Also known simply as “Sarbanes Oxley” or “SOX,” the Sarbanes-Oxley Act of 2002 was passed in the wake of a number of corporate accounting scandals at companies like Enron and Arthur Andersen, which came to light after the year 2000.
Signed on July 30, 2002, the legislation’s goal is to create oversight at publicly traded companies and independent auditors so investors are not fooled by phony profits and revenue. Among the several results of Sarbanes-Oxley is the creation of an oversight board for accounting firms that audit publicly traded companies. It also stresses independence of auditors and financial analysts; addresses corporate responsibility at publicly traded companies; and protects whistleblowers.
At no point does the word “software” appear in the text of the Sarbanes-Oxley legislation. But in order to achieve the type of audit trails and records keeping required to be in compliance, most companies will use some type of content or records management software.
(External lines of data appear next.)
DFT results

Q: What does DFT-r2SCAN give for UFeGa (space group P-62m)?
A: The free-carrier plasma energy without interband screening is 3.11 eV, the minimum unscreened plasma energy over polarizations is 2.74 eV, the first (lowest) plasmon energy is 15.56 eV, the plasmonic figure of merit −ε′/ε″ at 633 nm is 0.06, the fraction of incident sunlight absorbed by an opaque specimen is 40 % and the daylight transmission at 10 nm thickness is 19 %.

Task: estimate the DFT-r2SCAN result for SrRuIn₄ (space group Cmcm, no. 63).
Answer: free-carrier plasma energy without interband screening 3.99 eV, minimum unscreened plasma energy over polarizations 3.49 eV, first (lowest) plasmon energy 11.70 eV, plasmonic figure of merit −ε′/ε″ at 633 nm 0.34, fraction of incident sunlight absorbed by an opaque specimen 35 % and daylight transmission at 10 nm thickness 25 %

Task: estimate the DFT-r2SCAN result for Nb2PtBe2 (space group P4/mbm).
Answer: free-carrier plasma energy without interband screening 3.00 eV, minimum unscreened plasma energy over polarizations 2.63 eV, first (lowest) plasmon energy 6.61 eV, fraction of incident sunlight absorbed by an opaque specimen 43 %, daylight transmission at 10 nm thickness 17 % and spectral width of the indefinite-permittivity range 0.00 eV

Q: What does DFT-r2SCAN give for La2MgAl2 (space group P4/mbm)?
A: The free-carrier plasma energy without interband screening is 2.68 eV, the minimum unscreened plasma energy over polarizations is 2.16 eV, the first (lowest) plasmon energy is 11.79 eV, the plasmonic figure of merit −ε′/ε″ at 633 nm is 0.14, the fraction of incident sunlight absorbed by an opaque specimen is 41 % and the daylight transmission at 10 nm thickness is 24 %.

Q: What does DFT-r2SCAN give for Ru₄Rh₄Pt (space group I4/mmm, no. 139)?
A: The free-carrier plasma energy without interband screening is 5.92 eV, the minimum unscreened plasma energy over polarizations is 5.64 eV, the first (lowest) plasmon energy is 9.46 eV, the plasmonic figure of merit −ε′/ε″ at 633 nm is 0.90, the fraction of incident sunlight absorbed by an opaque specimen is 18 % and the daylight transmission at 10 nm thickness is 8 %.

Task: estimate the r2SCAN+rVV10 result for SrCaN (space group R3m, no. 160).
Answer: free-carrier plasma energy without interband screening 2.72 eV, minimum unscreened plasma energy over polarizations 0.94 eV, first (lowest) plasmon energy 1.36 eV, threshold photon energy ħω_ib for interband absorption 1.72 eV, transparency bandwidth above the plasmon resonance 0.36 eV and fraction of incident sunlight absorbed by an opaque specimen 68 %

Q: What does DFT-r2SCAN give for SrNiIn₆ (space group P4/mmm, no. 123)?
A: The free-carrier plasma energy without interband screening is 5.09 eV, the minimum unscreened plasma energy over polarizations is 4.38 eV, the first (lowest) plasmon energy is 11.67 eV, the plasmonic figure of merit −ε′/ε″ at 633 nm is 0.17, the fraction of incident sunlight absorbed by an opaque specimen is 35 % and the daylight transmission at 10 nm thickness is 16 %.

Task: estimate the DFT-r2SCAN result for MnFeZn₂ (space group I4/mmm, no. 139).
Answer: free-carrier plasma energy without interband screening 6.27 eV, minimum unscreened plasma energy over polarizations 5.82 eV, first (lowest) plasmon energy 14.83 eV, plasmonic figure of merit −ε′/ε″ at 633 nm 0.20, fraction of incident sunlight absorbed by an opaque specimen 38 % and daylight transmission at 10 nm thickness 31 %

Task: estimate the DFT-r2SCAN result for Ag₈Zn₃Al₂ (space group C2/m, no. 12).
Answer: free-carrier plasma energy without interband screening 5.36 eV, minimum unscreened plasma energy over polarizations 5.02 eV, first (lowest) plasmon energy 7.56 eV, plasmonic figure of merit −ε′/ε″ at 633 nm 0.92, fraction of incident sunlight absorbed by an opaque specimen 26 % and daylight transmission at 10 nm thickness 26 %

Q: What does DFT-r2SCAN give for MgPd₆Cu₂ (space group P3̄m1, no. 164)?
A: The free-carrier plasma energy without interband screening is 4.16 eV, the minimum unscreened plasma energy over polarizations is 3.68 eV, the first (lowest) plasmon energy is 7.31 eV, the plasmonic figure of merit −ε′/ε″ at 633 nm is 0.58, the fraction of incident sunlight absorbed by an opaque specimen is 34 % and the daylight transmission at 10 nm thickness is 28 %.

Q: What does DFT-r2SCAN give for Nb₃VC₂P₂ (space group P3m1, no. 156)?
A: The free-carrier plasma energy without interband screening is 4.47 eV, the first (lowest) plasmon energy is 22.04 eV, the fraction of incident sunlight absorbed by an opaque specimen is 43 %, the daylight transmission at 10 nm thickness is 24 %, the spectral width of the indefinite-permittivity range is 0.00 eV and the mean imaginary part of the interband dielectric function from 800 to 2500 nm is 37.

Task: estimate the DFT-r2SCAN result for FeIr₈ (space group I4/mmm, no. 139).
Answer: free-carrier plasma energy without interband screening 5.46 eV, minimum unscreened plasma energy over polarizations 5.41 eV, plasmonic figure of merit −ε′/ε″ at 633 nm 0.55, fraction of incident sunlight absorbed by an opaque specimen 22 %, daylight transmission at 10 nm thickness 9 % and spectral width of the indefinite-permittivity range 0.00 eV

Task: estimate the DFT-r2SCAN result for Ta3Sn (space group Pm-3n).
Answer: free-carrier plasma energy without interband screening 3.89 eV, first (lowest) plasmon energy 19.63 eV, fraction of incident sunlight absorbed by an opaque specimen 44 %, daylight transmission at 10 nm thickness 18 % and mean imaginary part of the interband dielectric function from 800 to 2500 nm 32

Q: What does DFT-r2SCAN give for Ca₃AgAl₃Si₂ (space group P6̄2m, no. 189)?
A: The free-carrier plasma energy without interband screening is 2.29 eV, the minimum unscreened plasma energy over polarizations is 2.13 eV, the first (lowest) plasmon energy is 13.91 eV, the fraction of incident sunlight absorbed by an opaque specimen is 45 %, the daylight transmission at 10 nm thickness is 16 % and the spectral width of the indefinite-permittivity range is 0.00 eV.

Q: What does DFT-r2SCAN give for Zn₃Al₅ (space group P1̄, no. 2)?
A: The free-carrier plasma energy without interband screening is 7.39 eV, the minimum unscreened plasma energy over polarizations is 6.51 eV, the first (lowest) plasmon energy is 14.67 eV, the plasmonic figure of merit −ε′/ε″ at 633 nm is 1.8, the fraction of incident sunlight absorbed by an opaque specimen is 12 % and the daylight transmission at 10 nm thickness is 8 %.

Task: estimate the DFT-r2SCAN result for Ca₈CuN₂ (space group C2/m, no. 12).
Answer: free-carrier plasma energy without interband screening 2.29 eV, minimum unscreened plasma energy over polarizations 1.89 eV, first (lowest) plasmon energy 4.67 eV, transparency bandwidth above the plasmon resonance 0.00 eV, plasmonic figure of merit −ε′/ε″ at 633 nm 0.24 and fraction of incident sunlight absorbed by an opaque specimen 51 %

Section 404 of Sarbanes-Oxley is widely cited in the literature of software companies. It requires each annual report of a publicly traded company to contain an “internal control report”, which states the responsibility of management for establishing and maintaining an adequate internal control structure and procedures for financial reporting; and contains an assessment of the effectiveness of the internal control structure and procedures of the issuer for financial reporting.
Section 409 says that companies must disclose information on material changes in the financial condition or operations of the issuer on a rapid and current basis.